Table 16Footnote 16 highlights our obtained results where the lowest scores represent the best runs, ranked according to the Informativeness for bigrams with 2-gaps.

Table 16 Post INEX Tweet Contextualization 2013 results, with official informativeness results Bellot et al. (2016)

What we get from Table 16 is that:

  • Our best result, with configuration STE\(_{ Selection}\) that filters the statistical expansion terms, is ranked above the median run. When considering valid runs of INEX 2013, this run should be ranked 9 on 21. This result is far from the best run of 2013, but we do not consider hashtags (unlike at least the top four official runs);

  • In this case of difficult topics, our statistical expansion outperforms our other proposals. These findings are similar to what we obtained on the TREC 2011 microblog search collection;

  • Here again, the selection proposed plays a positive role during the query expansion for all configurations;

7 Conclusion

In this paper, we propose a hybrid query expansion model (HQE) that investigates how external resources can be combined to association rules mining and used to enhance expansion terms generation and selection. The HQE model expands queries through two phases, namely, the candidate terms generation phase and the selection phase. We used, for the first phase, local, global and external methods to generate new related terms for a query. For the second phase, we proposed a measure that computes the relatedness between a query and the set of candidate terms based on Explicit Semantic Analysis and the Confidence metric.

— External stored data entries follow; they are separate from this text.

4H-SiC, Rh dopant on a C site, 4H phase, carbon k position, q = +1, 1×10²⁶ defects/m³, no scattering by free electrons or holes; HSE06 (partly with r2SCAN force constants) + T-matrix and Boltzmann transport (remark: the same calculation in r2SCAN missed its lab check on dopants that give free carriers; the defect's scattering is probably a little low; from a small supercell, whose images affect the defect strongly); in-plane (⊥ c) lattice thermal conductivity at 300 K 150 W/m·K; phonon thermal conductivity parallel to the c-axis at T = 300 K 132 W/m·K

We ran r²SCAN on PbSrHf2O6 [I-42m] (remark: doubtful) and found that its electron effective mass m* is 0.47 m₀.
We ran MACE-MPA-0 (machine-learned potential) on TiSi2C3 [P3m1] and found that its atomic volume is 11.4 A^3/atom.
When trinickel aluminide [#123] (on the lattice of Cu3Al) is calculated with LDA, the magnetic moment per atom is 0.18 μ_B/atom. Measurements on unstrained Ni3Al (Pm-3m) find a net moment of 0.0563 μB/atom (at a low temperature).
When the strontium lanthanum copper oxide SrLaCuO₄ [#107] is calculated with LDA, the formation energy from the elements is -2.58 eV/atom.
When NbReS₂Se₂ [#160] is calculated with PBE+D3(BJ), the atomic volume is 18.6 A^3/atom.
When Sn₂S₃Se [#156] (at 1.5 GPa) is calculated with LDA (remark: doubtful), the orientationally averaged electronic relative permittivity εr,∞ is 10.84.
We ran PBEsol on the lanthanum scandium aluminum oxide La₂ScAl₃O₉ [#65] (remark: doubtful: it includes the strain energy of another functional's geometry) and found that its formation energy from the elements is -3.21 eV/atom.
We ran PBEsol on NbVCSn [#156] (at 12 GPa) and found that its electronic DOS in a window of about ±0.2 eV centered on the Fermi energy is 0.779 states/eV per atom, its electron spin polarization in an energy window around EF is -2.35 % and its largest on-site spin moment is 0.697 Bohr magnetons.
We ran PBE on Ni₂AuAg intermetallic [#12] (no spin) and found that its calculated band-gap energy is 0.00 eV.
We ran CHGNet 0.3.0 (machine-learned potential) on Cu3Au-type PdCu₃ (remark: without LO-TO splitting) and found that its highest optical phonon frequency at Γ is 191 cm-1.
We ran GFN1-xTB (tight binding) on GeSi₂ [#119] (+1% uniaxial strain along [001]) and found that its atomic volume is 22.8 A^3/atom.
We ran PBEsol on the lithium vanadium hydride LiVH₄ [#109] (remark: not the ground state; doubtful) and found that its largest on-site spin moment is 1.759 Bohr magnetons.
We ran PBE on SnGeN₂ [#46] (+1% biaxial strain in the (001) plane, other dimensions held) and found that its direction-averaged hole mass mh (harmonic mean) is 0.667 m₀, its energy relative to the unstrained structure is 1.858 meV per atom and its average in-plane stress (tensile positive) is 2.265 GPa.
We ran PBE on the sodium indium sulfide NaIn₅S₈ [#216] and found that its Poisson's ratio (Hill) is 0.383.
We ran PBE on Pt₃NiGe₂Si₂ [#6] and found that its formation energy from the elements is -0.53 eV/atom.
When the tungsten molybdenum oxide WMo₃O₁₂ [#6] (+1.2% biaxial strain in the (001) plane) is calculated with rVV10, the energy relative to the unstrained structure is 2.657 meV per atom and the average in-plane stress (tensile positive) is 2.662 GPa.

Q: What does PET-MAD-S 1.6 (machine-learned potential) give for Hg₂NaKBr₆ (R3̄)?
A: The volume is 35.9 Å³ per atom.

Task: estimate the r²SCAN+SOC result for GaLa₄Sb (C2/c).
Answer: volume 31.6 Å³ per atom

Q: What does r2SCAN give for CdPb₃S₂Se₂ (R3̄m)?
A: The volume is 26.3 Å³ per atom.

Task: estimate the r²SCAN+D3(BJ) result for Bi₃SbAs₄Se₄ (Cm).
Answer: volume 27.4 Å³ per atom

Task: estimate the rVV10 result for SiP (R3̄m).
Answer: volume 21.0 Å³ per atom
Experiment gives SiP (Cmc21) a volume of 20.64 Å³/atom (293 K, diffraction).

Task: estimate the r2SCAN result for Ta4Mo2ZnGa3 (Amm2).
Answer: volume 15.9 Å³ per atom

Q: What does r2SCAN give for CaMgO₂ (Pmmn)?
A: The volume is 11.7 Å³ per atom.

Q: What does rVV10 give for Zr2SeTe3 (P-3m1)?
A: The volume is 30.2 Å³ per atom.

Q: What does PBEsol give for AgPt₂Ge (C2/m)?
A: The volume is 15.5 Å³ per atom.

Q: What does rigid-ion Morse (force field) give for SnBa₄GeO₈ (Pm)?
A: The volume is 19.1 Å³ per atom.

Task: estimate the PBEsol result for ScTi3 (Cmcm).
Answer: volume 18.0 Å³ per atom

Task: estimate the r2SCAN result for InScAl2O6 (Cm).
Answer: volume 10.0 Å³ per atom

Q: What does PBEsol give for GaAgS₂ (I4/mcm)?
A: The volume is 19.3 Å³ per atom.
Measurements on GaAgS2 (I-42d) find a volume of 21.15 Å³/atom (diffraction).

Q: What does rVV10 give for VMoNbS6 (Cm)?
A: The volume is 18.6 Å³ per atom.

Task: estimate the rev-vdW-DF2 result for GaN (P-6m2).
Answer: volume 13.7 Å³ per atom
Measurements on GaN (P63mc) find a volume of 11.52 Å³/atom (diffraction).

Q: What does PBEsol give for NiInO₃ (Pnma) (remark: doubtful)?
A: The volume is 10.0 Å³ per atom.

Q: What does PBEsol give for InAl₂As₃ (Cmc2₁)?
A: The volume is 24.4 Å³ per atom.

Task: estimate the r2SCAN result for Ag8Ge (I4/mmm).
Answer: volume 17.3 Å³ per atom

Q: What does MACE-MPA-0 (machine-learned potential) give for Co4Ag4Cu3Ru (Cm)?
A: The volume is 14.1 Å³ per atom.

Task: estimate the LDA result for HfNiAs₂ (P4/nmm).
Answer: volume 15.2 Å³ per atom

Task: estimate the LDA result for KNa2AsO4 (I-42m).
Answer: volume 14.1 Å³ per atom

Q: What does r2SCAN give for VCaRbI₅Cl (P1)?
A: The volume is 41.9 Å³ per atom.

Task: estimate the PBEsol result for NbNaK₂Se₄ (I4̄2m).
Answer: volume 28.9 Å³ per atom

Task: estimate the HSE06 result for Sr₂NH (R3̄m).
Answer: volume 19.8 Å³ per atom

Simulation summary

## Yb-Pd-Ir compound YbPdIr (space group Imma)
SevenNet-l3i5 (machine-learned potential) results
remark: doubtful: the cell and its end members may not have kept one structure
ΔH_mix relative to YbIr2 (Fd-3m) and YbPd2 (Fd-3m): 96.80 meV per atom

formula  symmetry  system  functional  remark  result
Hg1 S2 Zr1  C2/c  -  r²SCAN  doubtful: so small a gap may close between the k-points  calculated bandgap 0.10 eV
Al1 V2  I4/mmm  -  GGA-PBEsol  -  volume per atom 13.8 A^3/atom
In1 Li1 Mg1 O3(010) slab  Imm2  6.4 Å film  HSE  -  calculated bandgap 3.67 eV
gillardite (H6Cu3NiO6Cl2)  -  -  rMS-RPBEl  -  maximum site-projected spin moment 1.670 μB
DFT results

Within rev-vdW-DF2, CH3CH2OH* on Ru(0001) with C5H5 preadsorbed at 1.9 nm⁻² (cell cross-section 1.59 nm^2) (remark: this method missed its lab check on clean surfaces; the clean surface's cell may differ in width) is found to have a ΔΔE_ads vs. clean surface (positive = weaker binding) of 0.16 eV.
CH3O adsorbed on Mo(110) precovered with 1.7 PhEt per nm² (1.75 nm² cell, PhEt: ethylbenzene) was studied in rev-vdW-DF2 (remark: this method missed its lab check on clean surfaces; the search may have missed a lower arrangement of the layer; the clean surface's cell may differ in width), where its ΔΔE_ads vs. clean surface (positive = weaker binding) equals 0.21 eV.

The HQE combines local, global and external QE methods and allows the generation of different candidate terms sets for a given query and to filtrate these sets keeping only the terms most related to the query. Among the large set of experiments related to ad-hoc retrieval (on TREC Microblog search 2011, and hard topics of TREC Robust track 2004) and tweet contextualization (CLEF INEX 2013 and 2014), we found that the proposed filtering is able to enhance results in all when the linking with external data is of good quality. For retrieval, statistical approaches using association rules obtained the best results, while for tweet contextualization, the integration of several expansions is better.

In our future work, we propose to weight the query terms to add more importance to the original query terms in order to avoid any kind of query drift. Such weights may be the relatedness scores as defined in formula (16), but we may also consider the redundancy between several expansions: for instance, if the same expansion term is proposed from statistical expansion STE and semantic expansion SE, then we are more confident in this expansion term. Furthermore, we will investigate how to enhance the proposed QE expansion model using embedding vectors, as in Almasri et al. (2016): in this case, the control of the expansion using such approaches needs to carefully filter out unadequate terms as embedding relies on similar contexts of word usage.